Mr. Kerry became combative when told that some conservatives were criticizing him for being a Roman Catholic who supported policies, like abortion rights and same-sex unions, that are at odds with Catholic teaching.
"Who are they?" he demanded of his questioner. "Name them. Are they the same legislators who vote for the death penalty, which is in contravention of Catholic teaching?"
He added: "I'm not a church spokesman. I'm a legislator running for president. My oath is to uphold the Constitution of the United States in my public life. My oath privately between me and God was defined in the Catholic church by Pius XXIII and Pope Paul VI in the Vatican II, which allows for freedom of conscience for Catholics with respect to these choices, and that is exactly where I am. And it is separate. Our constitution separates church and state, and they should be reminded of that."

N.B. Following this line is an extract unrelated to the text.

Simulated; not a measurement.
{"property": "binding energies and charge levels of a defect pair", "host": "zinc-blende GaAs", "formula": "GaAs", "space_group": "F-43m", "defect": "S on a site of As next to S on a site of As", "symbol": "S_As–S_As", "method": "The defects' values and the gaps are calculated by DFT, and not measured. The main ones are the hybrid HSE06's, with r²SCAN's beside them where those were obtained. The program is the DFT code, a plane-wave PAW code, at 420 eV, with one mean-value k-point in each supercell. In every functional the cell is held at r²SCAN's lattice, and the host's sites and the distances between them are r²SCAN's. At each charge r²SCAN relaxed many starts in the small cell (sites, bonds made or broken, spins and random moves), and the best of those in the main cell. HSE06 then relaxed the best few at the charges that might be stable, with further starts where a carrier might settle on one atom. In the main cell the lowest states' energies add r²SCAN's change from that k-point to a 2×2×2 mesh. Charged cells have Kumagai and Oba's correction (Phys. Rev. B 89, 195205), by our own code, with the static permittivity. Band edges are the perfect crystal's in the same functional, a hybrid's from a coarse mesh plus r²SCAN's change to a fine one, and they aren't shifted to the measured gap. As a check of the size, r²SCAN's lowest structures were relaxed again in the large cell. There is no spin–orbit coupling, dispersion term or vibrational energy. Each run's spin is collinear and fixed. Open shells with no net spin were tried only on dangling bonds in a covalent crystal, or where some moments had turned over by themselves. Holes on separate anions were mostly tried only with parallel spins, so their net spin is undecided.", "known_error": "Against 60 measured levels of pairs, most of them in Si and none a deep one in an oxide, this method's HSE06 missed by 0.09 eV on average and by at most 0.42, so close levels or spins may be in the wrong order, and 14 of the 60 came out metastable or at or beyond a band's edge. Against 18 measured binding energies HSE06 missed by 0.21 eV on average and by at most 0.74, nearly always binding too strongly. Other functionals' values weren't checked against measurements. Levels in wide-gap oxides and nitrides are probably less sure, since they move with the share of exact exchange. The large cell moved about 95% of r²SCAN's levels and bindings by 0.09 eV or less, though it tends to move a layered host's further. Searching 61 defects again, with three times the random moves, found a lower state in HSE06 for 5 of them, by 0.2 to 0.5 eV, and at 7 of 183 stable charges.", "definitions": "The two parts are nearest neighbours of their kinds of site, and an interstitial lies beside its partner or on an atom beside it. A binding energy is the separate parts' energy less the pair's, so it's positive where they attract. At a fixed charge the parts share it in the cheapest way that their counted states allow, which may leave a hole (h⁺) or an electron (e⁻) to the crystal. At a given Fermi level each has its own stable charge, and electrons come and go at that level. A neutral defect is the lowest of its neutral state and its charged ones with their carriers given to the crystal, at the band's edge or self-trapped. Each charge has the lowest sites, shape and spin that were found for it, so a level may join states on unlike sites. Levels are thermodynamic. Stable charges, structures and unlabelled values are HSE06's. A level at or just beyond an edge is of a localised state, and may lie inside the real gap, above all where HSE06's is too narrow. Another functional's values are for the same charges, from its own valence band, and may lie outside its own gap. They're left out where no such state was obtained in it, or its lowest isn't counted. A state isn't counted if a carrier has over 30% of its weight spread on the far half of the atoms, so shallow, hydrogen-like levels are missing, and such a donor or acceptor shows as charged across the gap. Nor is one in which the host breaks down at an extreme charge, by joining its anions with more holes than the parts bring or by further atoms leaving their sites, though most that have a milder charge's shape do count, as do most pairs with v_O at +2. Such states weren't searched in full. A state's energy is its cell's less the perfect cell's, with its electrons exchanged at the valence band's top and no reservoir for its atoms. Its nearest atoms are in Å from its middle. An atom's moment is the spin in its share of the cell, which can be a neighbour's dangling bond's. A small v is a vacancy.", "notes_with_values_in_HSE06_unless_they_name_another_method": ["Some of these results are doubtful; see the notes after them."], "band_gap_eV": {"HSE06": 1.35, "r2SCAN": 0.96}, "binding_energies": {"at_fixed_charge": [{"reaction": "S_As(+1) + S_As(+1) → S_As–S_As(+2)", "binding_eV": {"HSE06": -0.28, "r2SCAN": -0.28, "r2SCAN_in_the_large_cell": -0.28}}, {"reaction": "S_As(+1) + S_As(+1) + 2 e⁻ → S_As–S_As(0)", "binding_eV": {"HSE06": 0.12}}], "by_fermi_level_in_HSE06": [{"fermi_level": "the valence band's top", "reaction": "S_As(+1) + S_As(+1) → S_As–S_As(+2)", "binding_eV": {"HSE06": -0.28}}, {"fermi_level": "mid-gap", "reaction": "S_As(+1) + S_As(+1) → S_As–S_As(+2)", "binding_eV": {"HSE06": -0.28}}, {"fermi_level": "the conduction band's bottom", "reaction": "S_As(+1) + S_As(+1) + 2 e⁻ → S_As–S_As(0)", "binding_eV": {"HSE06": 0.12}}], "between_neutral_defects_in_HSE06": {"binding_eV": {"HSE06": 0.12}, "with_their_carriers_in_the_crystal": ["S_As(+1)"]}, "further_apart_in_r2SCAN": {"charge": 2, "about": "Some pairings beyond nearest neighbours, on the nearest pair's kinds of site, each relaxed once at its spin, with no search. A negative energy means that it's bound more strongly.", "pairings": [{"sites_apart_Å": 5.67, "energy_above_the_nearest_pair_eV": {"r2SCAN": -0.1}}]}}, "stable_charges_in_HSE06": [2, 0], "charge_transition_levels": [{"transition": "(+2/0)", "above_valence_band_eV": {"HSE06": 1.15, "r2SCAN": 0.92, "r2SCAN_in_the_large_cell": 0.92}, "below_conduction_band_in_HSE06_eV": 0.2}], "levels_of_metastable_charges_between": [{"transition": "(+1/0)", "above_valence_band_eV": {"HSE06": 0.69, "r2SCAN": 0.47}, "below_conduction_band_in_HSE06_eV": 0.66}], "parts_alone": {"S_As": {"stable_charges_in_HSE06": [1], "charge_transition_levels": []}}, "states": [{"method": "HSE06, with r²SCAN's change to the finer mesh in its energy", "charge": 2, "stable_for_fermi_levels_eV": [0.0, 1.15], "net_spin_μB": 0, "structure": "One S lies on a 4-fold site of As, with 4 Ga at 2.44 to 2.53 Å. One S lies on a 4-fold site of As, with 4 Ga at 2.45 to 2.52 Å. Those two atoms are 3.94 Å apart.", "energy_eV": {"HSE06": 7908.012}, "of_which_Kumagai_Oba_correction_eV": 0.271, "nearest_atoms": ["S 0.00 1.39 -1.39", "S 0.00 -1.39 1.39", "Ga 1.45 0.00 0.00", "Ga -1.43 0.02 2.86", "Ga -1.43 -0.01 -2.86", "Ga -1.43 -2.86 -0.02", "Ga -1.43 2.86 0.01", "Ga 1.45 -2.86 2.86", "Ga 1.45 2.86 -2.86"]}, {"method": "HSE06, with r²SCAN's change to the finer mesh in its energy", "charge": 1, "stable_for_fermi_levels_eV": null, "net_spin_μB": 1, "structure": "One Ga lies between the sites, with 2 As at 2.43 Å and 1 S at 2.44 Å. One S lies on a 4-fold site of As, with 4 Ga at 2.44 to 2.49 Å. One S lies on a 4-fold site of As, with 3 Ga at 2.38 to 2.39 Å. A 4-fold site of Ga is empty, 1.04 Å from the Ga, 2.62 Å from the S and 2.51 Å from the S. Its largest moments, in μB, are 0.35 on Ga.", "energy_eV": {"HSE06": 7909.619}, "of_which_Kumagai_Oba_correction_eV": 0.046}, {"method": "HSE06, with r²SCAN's change to the finer mesh in its energy", "charge": 0, "stable_for_fermi_levels_eV": [1.15, 1.35], "net_spin_μB": 0, "structure": "One Ga lies between the sites, with 1 S at 2.32 Å, 1 Ga at 2.50 Å and 2 As at 2.52 Å. One S lies between the sites, with 3 Ga at 2.32 to 2.34 Å. One S lies on a 4-fold site of As, with 3 Ga at 2.35 to 2.37 Å. A 4-fold site of As is empty, 1.81 Å from the Ga, 1.05 Å from the S and 4.13 Å from the S. A 4-fold site of Ga is empty, 1.31 Å from the Ga, 2.38 Å from the S and 2.60 Å from the S. The two empty sites are 2.45 Å apart.", "energy_eV": {"HSE06": 7910.307}, "of_which_Kumagai_Oba_correction_eV": 0, "nearest_atoms": ["Ga 1.19 0.58 -0.58", "S -1.12 0.50 -0.50", "S -0.55 -1.84 1.84", "Ga -2.01 -0.40 -2.47", "Ga -2.01 2.47 0.40", "Ga 0.85 -3.18 3.18", "As 2.31 -1.61 -1.14", "As 2.31 1.14 1.61", "Ga -1.90 -0.41 3.17", "Ga -1.90 -3.17 0.41", "Ga 1.29 2.34 -2.34", "As -3.38 1.05 1.83", "As -3.38 -1.83 -1.05"], "next_state_found": {"method": "HSE06", "higher_by_eV": {"HSE06": 0.32}, "net_spin_μB": 0, "structure": "One S lies 0.52 Å from a 4-fold site of As, with 4 Ga at 2.34 to 2.70 Å. One S lies 0.53 Å from a 4-fold site of As, with 4 Ga at 2.34 to 2.70 Å. Those two atoms are 5.00 Å apart."}}], "search": {"charges_tried": [-2, -1, 0, 1, 2, 3, 4], "r2SCAN_relaxations_in_the_small_cell": 414, "r2SCAN_relaxations_in_the_main_cell": 33, "HSE06_relaxations": 4}, "host_crystal": {"lattice": "relaxed in r²SCAN", "primitive_cell_Å": ["2.8335 -2.8335 0.0000", "-2.8335 0.0000 -2.8333", "2.8335 2.8335 0.0000"], "atoms_Å": ["Ga 0.0000 0.0000 0.0000", "As 1.4167 -1.4167 -1.4167"], "static_permittivity_in_r2SCAN_xx_yy_zz": [13.6, 13.6, 13.6], "supercells": {"small": {"atoms": 64, "nearest_image_Å": 11.3}, "main": {"atoms": 216, "nearest_image_Å": 17.0, "matrix": [[3, 6, 3], [3, 0, 3], [3, 0, -3]], "k_point": [0.23, -0.23, -0.25]}, "large": {"atoms": 440, "nearest_image_Å": 23.7}}}, "notes_on_the_results": {"notes_with_values_in_HSE06_unless_they_name_another_method": ["S_As–S_As(0) has more of the host's atoms off their sites than at +2, so its further carriers may be held by the rearranged host as much as by the defect."]}, "run_times": ["search of many r²SCAN relaxations, four at a time, in the small cell, 9 runs (64 atoms): 1,269 to 3,186 s each on 16 vCPUs (AMD EPYC).", "r²SCAN relaxation, in the main cell: 72 s on 32 vCPUs (AMD EPYC).", "r²SCAN relaxation, in the main cell, 34 runs: 6 to 27 s each on one H100.", "HSE06 band edges, in the primitive cell (2 atoms): 15 s on 32 vCPUs (AMD EPYC).", "r²SCAN band edges, in the primitive cell, 2 runs (2 atoms): 6 to 25 s each on 32 vCPUs (AMD EPYC).", "HSE06 relaxation, in the main cell, 5 runs: 16 to 43 s each on one H100.", "r²SCAN single point, in the main cell on 2×2×2 k-points: 273 s on 32 vCPUs (AMD EPYC).", "r²SCAN single point, in the main cell on 2×2×2 k-points, 11 runs: 11 to 20 s each on one H100.", "r²SCAN single point, in the main cell, 3 runs: 5 to 8 s each on one H100.", "r²SCAN relaxation, in the large cell, 3 runs: 14 to 21 s each on one H100."]}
6.4}}}, {"quantity": "the In 3d shift of a metal with a share of the trapped electrons at charge −1 (with two electrons trapped on metals), with the hole, in eV", "methods_and_checks": ["Plane-wave PAW DFT in VASP 6.6.1, with the potentials In_d, Ga_d_GW, Zn, O and H, at 450 eV, in a periodic amorphous cell of about 72 metal atoms, made self-consistent at the one k-point (¼, ¼, ¼). Each run begins with a rough one in PBEsol, which in a charged cell gives a BRMIX warning, as it starts from neutral atoms. Every run is a single point at a structure that r²SCAN relaxed in our DFT code, in a cell that a learned potential had quenched. A defect's structure is a minimum from a search about one site. It needn't be the lowest there, nor its charge the stable one. The cell has one defect for about 100 O, and a uniform background cancels any charge. Its O are matched to the perfect film's by the least movement, which also names any vacant site, and a distance from the defect is from the nearest of that site and its H. r²SCAN and LAK are meta-GGAs, and HSE06 is a screened hybrid. A shift is a core electron's binding energy, as XPS sees it, less its element's mean in the perfect cell. An initial-state shift has no hole, and is that of the depth of r²SCAN's 1s level, for the metals too. A shift with the hole comes from the cost in total energy of taking an electron from one atom's O 1s, In 3d, Ga 2p or Zn 2p shell and out of the cell, while the valence electrons relax, without spin, and the atoms and the other core electrons are held. That cost less the 1s level's depth is set against its mean over eight O, or two atoms of that metal, drawn at random from the perfect cell, and the difference is added to the initial-state shift. A defect's cell is aligned with the perfect one on the levels of the half of the atoms that lie furthest from the defect. The atoms described are any hydroxyl's O, the nearest metal to any H on metal and, where electrons are trapped, the nearby metal or pair of metals whose spheres gain most s electrons in r²SCAN. Beside an H, those must also match the metals that hold the electrons in our DFT code. In a few per cent of traps, the second metal so chosen holds little of them. If that leaves no O or no metal, the most changed one is added, which is that within 4 Å whose 1s level the defect moves most, up or down. In, Ga and Zn count as bonded to O within 2.65, 2.35 and 2.5 Å, and to H within 2.45, 2.2 and 2.25, and H to O within 1.3. An initial-state shift can have the wrong sign beside a defect: in our first 450 or so defects, r²SCAN's hole added 0.4 to 1.0 eV at a hydroxyl, and took 0.3 to 1.0 eV from a metal with trapped electrons, 0.2 ± 0.1 from a hydride's metal and 0.1 ± 0.2 from an O beside a vacancy. Beside a charged defect that was alone, with no free carriers, the shifts would be roughly 0.2 eV higher for each positive charge and lower for each negative one, which can be 100% of them, and that isn't added. The few drawn atoms leave the zero of the shifts with a hole unsure by about 0.04 eV, or 8% of a shift of 0.5 eV. In five defects' cells, a cutoff of 600 eV or four k-points moved r²SCAN's shifts by at most 0.01 eV, or 2% of their mean size. Between gases, such shifts were within about 5% of those of PySCF with all electrons, though each metal had only two or three gases. No larger cell was tried, and no second code has repeated a film. Against hydroxyls' measured O 1s shifts in eight crystalline hydroxides and oxyhydroxides, r²SCAN's were 13% (0.15 eV) off on average, mostly too small, which passes our bar of 25%. LAK's were 11% off, and HSE06's 12%. In amorphous InGaZnO₄, ZnGa₂O₄ and ZnAl₂O₄, seven separations of O 1s from a metal's line, less the same in that metal's own oxide, were 78% (0.19 eV) off in r²SCAN, which misses that bar, though the sources themselves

Scott Belliveau has a thorough fisking of this in National Review. Hugh Hewitt, meanwhile, argues that the Catholic doctrine on the death penalty and abortion are very different, and Kerry is merely showing off his lack of knowledge of and reflection on his own faith.
To this, I have one thing to add. Even if Kerry were accurately pointing out the hypocrisy of others, how does this in any way absolve hypocrisy on his own part? His answer started with an ad hominem attack and devolved into a murky explanation of separation of church and state. If Kerry does not understand that separation of church and state does not prevent people's faith from influencing their public decisions, then he is the opposite of a defender of the freedom of religion. The Senate Democrats have been treating religious belief as a disqualifier for public office, attacking President Bush's nominees for holding strong beliefs which might somehow influence them, despite ample evidence that at no time did this religious belief prevent them from acting within the confines of the law. In other words, even if they follow the law and do their duty, the fact that their religious belief may influence how they fulfill their duties within the discretion afforded to them by the office is reason enough to disqualify them for that office. (In the meantime, there's no word of complaint on those judges and executive officers who break the law in accordance with the religion of secular humanism.) If this is not an attack on religious freedom, I don't know what is.
Update: Added a link to Byron York's article to point out what the Democratic anti-religious tactics have been.